By the end of 1966, Robert Taylor, had set in motion a project to interlink the many computers funded by ARPA, a project inspired by the “intergalactic network” vision of J.C.R. Licklider.

Taylor put the responsibility for executing that project into the capable hands of Larry Roberts. Over the following year, Roberts made several crucial decisions which would reverberate through the technical architecture and culture of ARPANET and its successors, in some cases for decades to come. The first of these in importance, though not in chronology, was to determine the mechanism by which messages would be routed from one computer to another.

The Problem

If computer A wants to send a message to computer B, how does the message find its way from the one to the other? In theory, one could allow any node in a communications network to communicate with any other node by linking every such pair with its own dedicated cable. To communicate with B, A would simply send a message over the outgoing cable that connects to B. Such a network is termed fully-connected. At any significant size, however, this approach quickly becomes impractical, since the number of connections necessary increases with the square of the number of nodes.¹

Instead, some means is needed for routing a message, upon arrival at some intermediate node, on toward its final destination. As of the early 1960s, two basic approaches to this problem were known. The first was store-and-forward message switching. This was the approach used by the telegraph system. When a message arrived at an intermediate location, it was temporarily stored there (typically in the form of paper tape) until it could be re-transmitted out to its destination, or another switching center closer to that destination.

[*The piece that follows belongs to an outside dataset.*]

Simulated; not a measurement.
{"material": "amorphous Al₅₄Hf₃₂Zr₁₄ oxide", "nominal_atomic_percent": {"Al": 19.78, "Hf": 11.72, "O": 63.37, "Zr": 5.13}, "how_its_cells_were_made": "The learned potential PET-MAD-S 1.6 cooled 6 melts of about 101 atoms (starting temperature 3700 to 4400 K) at 82 to 96 K/ps, with its pressure corrected to DFT's, to 45% of their starting temperature, and then to 300 K in a few ps. VASP, in r²SCAN+rVV10 without spin, then relaxed each glass's atoms and volume at 0 K. Springs kept the hot anions from pairing. So fast a quench leaves more disorder than a real glass has, and the composition may really crystallise or unmix.", "cells": 6, "density": {"method": "The volume that VASP's r²SCAN+rVV10 gave after the learned potential's quench.", "known_error": "It was 4% from the measured density (root mean square) in 45 oxide glasses and dense films.", "g_per_cm3": 5.87}, "thermal_conductivity": {"method": "Calculated by the harmonic theory of Allen and Feldman, in r²SCAN+rVV10 without spin, by our plane-wave PAW DFT code. That relaxed each cell's atoms again at its volume, to 0.003 eV/Å, and found its force constants by perturbation theory, at 500 eV and Γ. They were interpolated to 4×4×4 wavevectors, with the long-ranged forces of the Born charges. A mode's diffusivity sums its couplings to the others by the heat flux, and we gave that sum's delta function a Gaussian's standard deviation of 1.3 to 1.4 meV, which is four spacings of the lower half of the modes. The modes have Bose–Einstein statistics, and the structure is frozen at every temperature. Anharmonicity, the long free paths of sound waves, any electrons' heat and a film's interfaces are left out.", "known_error": "It usually reads low, and it failed its check on films. For about 55 bulk oxide glasses at room temperature, it gave a median 0.8 of the measured value, and 0.65 to 1.1 for eight in ten. About a quarter of those were measured as diffusivities, which we multiplied by our own heat capacities. For 19 oxide and nitride films the median was 0.8 too, but that range was 0.5 to 1.6, and it predicted the changes between one laboratory's films no better than assuming none. In–Zn and In–Ga–Zn oxides read 0.45 to 0.75, and no oxide of Hf or Zr could be checked. Other temperatures are nearly unchecked, and the cold values can be much lower still, as Si₃N₄'s was at 100 K.", "numerical_tests": "In tests on three to fourteen oxide cells each, other k-points, a higher cutoff or HSE06 moved the value at 300 K by under 2%. Twice the atoms moved Al₂O₃'s by 2%, and SiO₂'s by −1 ± 8%. VASP's force constants, with our own sum, agreed within 3% in two cells.", "cautions": ["Some of these results are doubtful; see the notes after them."], "at_300_k_w_per_m_k": 0.964, "its_standard_error_over_the_cells": 0.02, "by_cell_at_300_k_w_per_m_k": {"1": 0.914, "2": 0.936, "3": 0.99, "4": 0.982, "5": 1.03, "6": 0.936}, "thermal_diffusivity_at_300_k_mm2_per_s": 0.386, "by_temperature_w_per_m_k": {"100 K": 0.399, "150 K": 0.6, "200 K": 0.758, "250 K": 0.877, "300 K": 0.964, "400 K": 1.08, "500 K": 1.14, "600 K": 1.18}, "notes_on_the_results": {"cautions": ["In cell 5, some interpolated modes away from Γ are imaginary, and are left out."]}}, "minimum_thermal_conductivity": {"method": "Cahill and Pohl's formula, for comparison, with the speeds of sound from Voigt's averages of VASP's r²SCAN+rVV10 elastic constants. For those a learned potential proposed how the ions follow a strain.", "known_error": "For about 75 oxides and nitrides, the value at 300 K was a median 1.0 times the measured one, and 0.7 to 1.6 for eight in ten. Such cells' Young's moduli average about a fifth under the measured ones, so the speeds are probably a tenth low.", "longitudinal_and_transverse_speeds_km_per_s": [5.92, 3.1], "at_300_k_w_per_m_k": 1.1, "at_high_temperature_w_per_m_k": 1.3}, "thermodynamics": {"method": "Our harmonic sums over the same r²SCAN+rVV10 modes of our DFT code, at constant volume.", "known_error": "They weren't checked against measurements. They leave out anharmonicity, expansion, the glass transition and the configurational entropy.", "heat_capacity_j_per_g_k": {"100 K": 0.15, "150 K": 0.241, "200 K": 0.318, "250 K": 0.379, "300 K": 0.425, "400 K": 0.487, "500 K": 0.524, "600 K": 0.547}, "vibrational_entropy_at_300_k_j_per_k_and_mole_of_atoms": 16.5, "zero_point_energy_mev_per_atom": 79.3}, "vibrations": {"method": "Our sums over the same harmonic r²SCAN+rVV10 modes and Allen–Feldman diffusivities of our DFT code, with the cells pooled. A participation ratio is 1 where all atoms share a mode's energy equally.", "known_error": "They weren't checked against measurements. In four cells of various glasses, VASP's wavenumbers agreed within about 5 cm⁻¹ (root mean square). So small a cell describes the lowest band poorly, and overstates a localised mode's participation ratio.", "columns": ["per cent of the modes", "their mean diffusivity in mm²/s", "per cent of the conductivity at 300 K", "their mean participation ratio at Γ", "per cent of the infrared intensity at Γ, by the Born charges of every cell"], "by_wavenumber_per_cm": {"0 to 100": [6.0, 0.634, 13.9, 0.17, 0.9], "100 to 200": [14.4, 0.411, 21.0, 0.28, 4.0], "200 to 300": [14.7, 0.396, 19.2, 0.42, 10.9], "300 to 400": [14.2, 0.386, 16.2, 0.44, 15.7], "400 to 500": [13.6, 0.357, 12.4, 0.4, 18.0], "500 to 600": [12.1, 0.314, 8.2, 0.36, 18.6], "600 to 700": [9.0, 0.289, 4.5, 0.31, 14.0], "700 to 800": [8.3, 0.254, 3.0, 0.24, 9.0], "800 to 900": [5.8, 0.223, 1.4, 0.17, 6.6], "900 to 1000": [1.7, 0.145, 0.2, 0.07, 2.0], "1000 to 1100": [0.1, 0.046, 0.0, 0.02, 0.2]}}, "dielectric_response": {"method": "Perturbation theory in r²SCAN+rVV10 by our DFT code, on a shifted 2×2×2 mesh, with the ions' part from the harmonic modes at Γ. One soft mode can dominate that part in a cell, so these are medians over every cell.", "known_error": "These weren't themselves checked against measurements. In 356 oxide cells both constants were a median 2% above those of a method in VASP, whose static constant erred by about 25% against measured oxides. That one was 1.6 to 1.8 times too high for five of nine films with much La or Zr, and only 0.4 to 0.6 of the four highest measured constants, those of Nb₂O₅, SrTa₂O₆, LaLuO₃ and a bismuth borate.", "electronic_dielectric_constant": 3.62, "static_dielectric_constant": 15.5, "mean_born_charges_e": {"Al": 2.93, "Hf": 4.79, "O": -2.2, "Zr": 4.88}}, "run_times": ["r²SCAN+rVV10 relaxation, perturbation theory with a field and Allen–Feldman sums in our DFT code, 6 runs (101 atoms): 523 to 562 s each on 16 vCPUs (AMD EPYC)."]}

Then the telephone appeared, and a new approach was required. A multiple-minute delay for each utterance in a telephone call to be transcribed and routed to its destination would result in an experience rather like trying to converse with someone on Mars. Instead the telephone system used circuit switching. The caller began each telephone call by sending a special message indicating whom they were trying to reach. At first this was done by speaking to a human operator, later by dialing a number which was processed by automatic switching equipment. The operator or equipment established a dedicated electric circuit between caller and callee. In the case of a long-distance call, this might take several hops through intermediate switching centers. Once this circuit was completed, the actual telephone call could begin, and that circuit was held open until one party or the other terminated the call by hanging up.

The data links that would be used in ARPANET to connect time-shared computers partook of qualities of both the telegraph and the telephone. On the one hand, data messages came in discrete bursts, like the telegraph, unlike the continuous conversation of a telephone. But these messages could come in a variety of sizes for a variety of purposes, from console commands only a few characters long to large data files being transferred from one computer to another. If the latter suffered some delays in arriving at their destination, no one would particularly mind. But remote interactivity required very fast response times, rather like a telephone call.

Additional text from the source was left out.